### PROBLEM DETAILS:
Beginning at the top of the material, repeat each line exactly, and stop once the line with "Compound; Symmetry; Method;" has been written.

### STORED DATA:
According to HSE06, vacancy-ordered double perovskite Cs2ZrBr6 (Fm-3m) has a calculated bandgap of 3.84 eV. Experiment gives Cs2ZrBr6 (Fm-3m) an optical gap of 3.76 eV (nanostructure, UV-visible absorption onset).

Computed values

Compound; Symmetry; Method; Cell volume per atom [A^3/atom]
PbSi3O8; P3221; r²SCAN; 14.0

### RESPONSE BELOW:
According to HSE06, vacancy-ordered double perovskite Cs2ZrBr6 (Fm-3m) has a calculated bandgap of 3.84 eV. Experiment gives Cs2ZrBr6 (Fm-3m) an optical gap of 3.76 eV (nanostructure, UV-visible absorption onset).

Computed values

Compound; Symmetry; Method; Cell volume per atom [A^3/atom]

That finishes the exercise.